WHAT THE TASK REQUIRES: With both ends included, repeat exactly the lines of the entries below from the one containing "r2SCAN predicts that Ga2IrTi3" down to the one containing "Fe8Ga; R-3; (01-12)", and no others.

RECORDS:
r2SCAN gives HfZr4C4 [I4/m] an absorption of a small sphere in water (400 to 700 nm) of 16 μm²/μm³ and an absorption of a small sphere in water (700 to 1350 nm) of 6.0 μm²/μm³.

r2SCAN+rVV10 gives As4Te3 [R-3m] an absorption of a small sphere in water (400 to 700 nm) of 5.9 μm²/μm³ and an absorption of a small sphere in water (700 to 1350 nm) of 1.6 μm²/μm³.

r2SCAN predicts that Ca2Pt4Al3Sn [P-4m2] has an absorption of a small sphere in water (400 to 700 nm) of 26 μm²/μm³ and an absorption of a small sphere in water (700 to 1350 nm) of 4.5 μm²/μm³.

r2SCAN+rVV10 gives BiLa6As5 [C2/m] an absorption of a small sphere in water (400 to 700 nm) of 10 μm²/μm³ and an absorption of a small sphere in water (700 to 1350 nm) of 4.6 μm²/μm³.

r2SCAN gives AlZr2Mg [P4/mmm] an absorption of a small sphere in water (400 to 700 nm) of 14 μm²/μm³ and an absorption of a small sphere in water (700 to 1350 nm) of 5.0 μm²/μm³.

r2SCAN predicts that Ir4RhLa2B4 [Fmmm] has an absorption of a small sphere in water (400 to 700 nm) of 13 μm²/μm³ and an absorption of a small sphere in water (700 to 1350 nm) of 4.2 μm²/μm³.

r2SCAN predicts that Ag2CuMg8 [C2/m] has an absorption of a small sphere in water (400 to 700 nm) of 9.2 μm²/μm³ and an absorption of a small sphere in water (700 to 1350 nm) of 2.9 μm²/μm³.

r2SCAN predicts that Rh2NiY2 [Immm] has an absorption of a small sphere in water (400 to 700 nm) of 14 μm²/μm³ and an absorption of a small sphere in water (700 to 1350 nm) of 4.6 μm²/μm³.

r2SCAN predicts that Pt2YLaSi2 [P-3m1] has an absorption of a small sphere in water (400 to 700 nm) of 28 μm²/μm³ and an absorption of a small sphere in water (700 to 1350 nm) of 5.8 μm²/μm³.

r2SCAN predicts that Ba2Ga3Sn [Pmm2] has an absorption of a small sphere in water (400 to 700 nm) of 13 μm²/μm³ and an absorption of a small sphere in water (700 to 1350 nm) of 4.4 μm²/μm³.

r2SCAN gives Nb4VNi4P4 [I4/m] an absorption of a small sphere in water (400 to 700 nm) of 12 μm²/μm³ and an absorption of a small sphere in water (700 to 1350 nm) of 4.4 μm²/μm³.

r2SCAN predicts that Ga2IrTi3 [P4/mmm] has an absorption of a small sphere in water (400 to 700 nm) of 14 μm²/μm³ and an absorption of a small sphere in water (700 to 1350 nm) of 4.7 μm²/μm³.

r2SCAN predicts that Zr6SbN [R-3] has an absorption of a small sphere in water (400 to 700 nm) of 13 μm²/μm³ and an absorption of a small sphere in water (700 to 1350 nm) of 4.7 μm²/μm³.

r2SCAN gives Sr3ScTa2O9 [P-3m1] an absorption of a small sphere in water (400 to 700 nm) of 2.4 μm²/μm³ and an absorption of a small sphere in water (700 to 1350 nm) of 27 μm²/μm³.

r2SCAN predicts that Ga2In2Mg5 [Cmce] has an absorption of a small sphere in water (400 to 700 nm) of 8.6 μm²/μm³ and an absorption of a small sphere in water (700 to 1350 nm) of 2.1 μm²/μm³.

r2SCAN predicts that AlNbRu2 [P4/mmm] has an absorption of a small sphere in water (400 to 700 nm) of 6.0 μm²/μm³ and an absorption of a small sphere in water (700 to 1350 nm) of 2.6 μm²/μm³.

First-principles data

Formula; Space group; Case; Theory; Result; observed
YCuI4; P4/nbm; (212) surface; r2SCAN+D4; surface formation energy 0.13 J m⁻²; -
NiV3O6; Ia-3, No. 206; -; r2SCAN; "density ρ 5.10 g/cm^3; energy relative to competing phases 41 meV per atom; atomisation energy per atom 5.92 eV/atom; DOS at E_F 0.52 per eV per atom"; -
Na2MgSiO4; Pc; -; HSE06; net magnetic moment μ 0.00 μ_B/atom; -
Ru2TiAl; P4/mmm, No. 123; -; r2SCAN; B_0 226 GPa; -
Mg4TeSe3; R-3m; -; r2SCAN+rVV10; "density ρ 4.42 g/cm^3; atomisation energy per atom 3.56 eV/atom"; -
Ag2CoGeO4; Pc, No. 7; -; r2SCAN+U; volume 13.8 Å^3/atom; -
PX-phase PbTiO3; -; -; r2SCAN; "G 42 GPa; modulus of elasticity in tension 104 GPa"; PbTiO3 (P4mm): Young's modulus = 81 GPa (298 K)
ZnAl2GeN4; Pmn21, No. 31; -; HSE06; calculated band gap E_g 4.40 eV; -
LaThSe2; R-3m; -; r2SCAN; enthalpy of formation -1.98 eV/atom; -
LiHg2AlO4; P2/c, No. 13; -; r2SCAN; "density ρ 7.32 g/cm^3; energy relative to competing phases 100 meV per atom; atomisation energy per atom 3.76 eV/atom"; -
Fe8Ga; R-3; (01-12) surface; r2SCAN; electron work function 4.14 eV; -
ZrFe3; R-3m, No. 166; -; r2SCAN; "density ρ 7.56 g/cm^3; energy relative to competing phases 21 meV per atom; atomisation energy per atom 5.05 eV/atom; DOS at E_F 0.40 per eV per atom"; -
CuCdAlTe3; Cm; (010) surface; r2SCAN+rVV10; surface formation energy 0.45 J m⁻²; -
SrNi2In3; P6/mmm, No. 191; -; r2SCAN; volume 20.6 Å^3/atom; -
LiAl2O2N; Cmc21, No. 36; -; r2SCAN+rVV10; "self-trapping energy E_ST of a hole 0.05 eV; hole polaron level depth (ε_pol − E_VBM) 0.72 eV"; -
V2SiO4; Imma, No. 74; -; r2SCAN; enthalpy of formation -2.62 eV/atom; -
W2RuN; P63/mmc, No. 194; O in dilute solid solution; r2SCAN; "N-site substitutional solution enthalpy of O -1.90 eV; E_sol(O_N) at the solubility limit 1.26 eV; volume change per O atom substituting for N 0.5 Å^3"; -
Bi2Mg8O11; C2; -; r2SCAN+U; enthalpy of formation -2.62 eV/atom; -
NbCoSi; Pnma, No. 62; -; r2SCAN; enthalpy of formation -0.69 eV/atom; -
CaSe; P63/mmc, No. 194; -; r2SCAN; volume 26.3 Å^3/atom; -
Sc2S3; Fddd, No. 70; -; HSE06; calculated minimum direct band gap 2.02 eV; band gap = 2.8 eV
KLaCo3Ge3; P4/nmm, No. 129; -; r2SCAN+rVV10; "maximum magnetic moment on an individual atom 1.44 Bohr magnetons; magnetic polarization J 0.00 T; absolute value of the spin polarization at E_F 0.00 %"; -
Cu16B15PSe16S16; P1; -; r2SCANh; enthalpy of formation -0.31 eV/atom; -
GdMgSn; I4/mmm; (001) surface; r2SCAN; surface formation energy 0.77 J m⁻²; -
HgF2·H2O; Pnma, No. 62; -; r2SCAN+rVV10; B_0 37 GPa; -
CaAl2O4; P21/m, No. 11; -; r2SCAN; volume 10.3 Å^3/atom; CaAl2O4 (P21/c): volume = 12.73 Å³/atom (diffraction)
Li2GaBS4; I-4, No. 82; -; a calculation of effective masses (r2SCAN on HSE06's structure, without spin-orbit coupling); VB1–VB2 splitting at the VBM 0.31 eV; -
Ca5Sn2As6; Pbam, No. 55; temperature: 300; r2SCAN; κ_ph ∥ c (300 K, BTE, r2SCAN) 2.04 W m-1 K-1; -
Sr4Th3Sn2As8; P-3m1, No. 164; -; HSEsol; "density ρ 6.53 g/cm^3; energy relative to competing phases 12 meV per atom"; -
CsCuHfSe3; Cmcm, No. 63; -; HSE06; "calculated minimum direct band gap 1.17 eV; calculated band gap including spin-orbit coupling 1.12 eV"; band gap = 1.2 eV (powder, diffuse reflectance)
Sr3(BO3)As; P63/mmc, No. 194; -; r2SCAN; enthalpy of formation -2.60 eV/atom; -
K2TiAs2; Ibam, No. 72; -; HSE06; calculated band gap E_g 0.93 eV; -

RESULT BELOW:
r2SCAN predicts that Ga2IrTi3 [P4/mmm] has an absorption of a small sphere in water (400 to 700 nm) of 14 μm²/μm³ and an absorption of a small sphere in water (700 to 1350 nm) of 4.7 μm²/μm³.

r2SCAN predicts that Zr6SbN [R-3] has an absorption of a small sphere in water (400 to 700 nm) of 13 μm²/μm³ and an absorption of a small sphere in water (700 to 1350 nm) of 4.7 μm²/μm³.

r2SCAN gives Sr3ScTa2O9 [P-3m1] an absorption of a small sphere in water (400 to 700 nm) of 2.4 μm²/μm³ and an absorption of a small sphere in water (700 to 1350 nm) of 27 μm²/μm³.

r2SCAN predicts that Ga2In2Mg5 [Cmce] has an absorption of a small sphere in water (400 to 700 nm) of 8.6 μm²/μm³ and an absorption of a small sphere in water (700 to 1350 nm) of 2.1 μm²/μm³.

r2SCAN predicts that AlNbRu2 [P4/mmm] has an absorption of a small sphere in water (400 to 700 nm) of 6.0 μm²/μm³ and an absorption of a small sphere in water (700 to 1350 nm) of 2.6 μm²/μm³.

First-principles data

Formula; Space group; Case; Theory; Result; observed
YCuI4; P4/nbm; (212) surface; r2SCAN+D4; surface formation energy 0.13 J m⁻²; -
NiV3O6; Ia-3, No. 206; -; r2SCAN; "density ρ 5.10 g/cm^3; energy relative to competing phases 41 meV per atom; atomisation energy per atom 5.92 eV/atom; DOS at E_F 0.52 per eV per atom"; -
Na2MgSiO4; Pc; -; HSE06; net magnetic moment μ 0.00 μ_B/atom; -
Ru2TiAl; P4/mmm, No. 123; -; r2SCAN; B_0 226 GPa; -
Mg4TeSe3; R-3m; -; r2SCAN+rVV10; "density ρ 4.42 g/cm^3; atomisation energy per atom 3.56 eV/atom"; -
Ag2CoGeO4; Pc, No. 7; -; r2SCAN+U; volume 13.8 Å^3/atom; -
PX-phase PbTiO3; -; -; r2SCAN; "G 42 GPa; modulus of elasticity in tension 104 GPa"; PbTiO3 (P4mm): Young's modulus = 81 GPa (298 K)
ZnAl2GeN4; Pmn21, No. 31; -; HSE06; calculated band gap E_g 4.40 eV; -
LaThSe2; R-3m; -; r2SCAN; enthalpy of formation -1.98 eV/atom; -
LiHg2AlO4; P2/c, No. 13; -; r2SCAN; "density ρ 7.32 g/cm^3; energy relative to competing phases 100 meV per atom; atomisation energy per atom 3.76 eV/atom"; -
Fe8Ga; R-3; (01-12) surface; r2SCAN; electron work function 4.14 eV; -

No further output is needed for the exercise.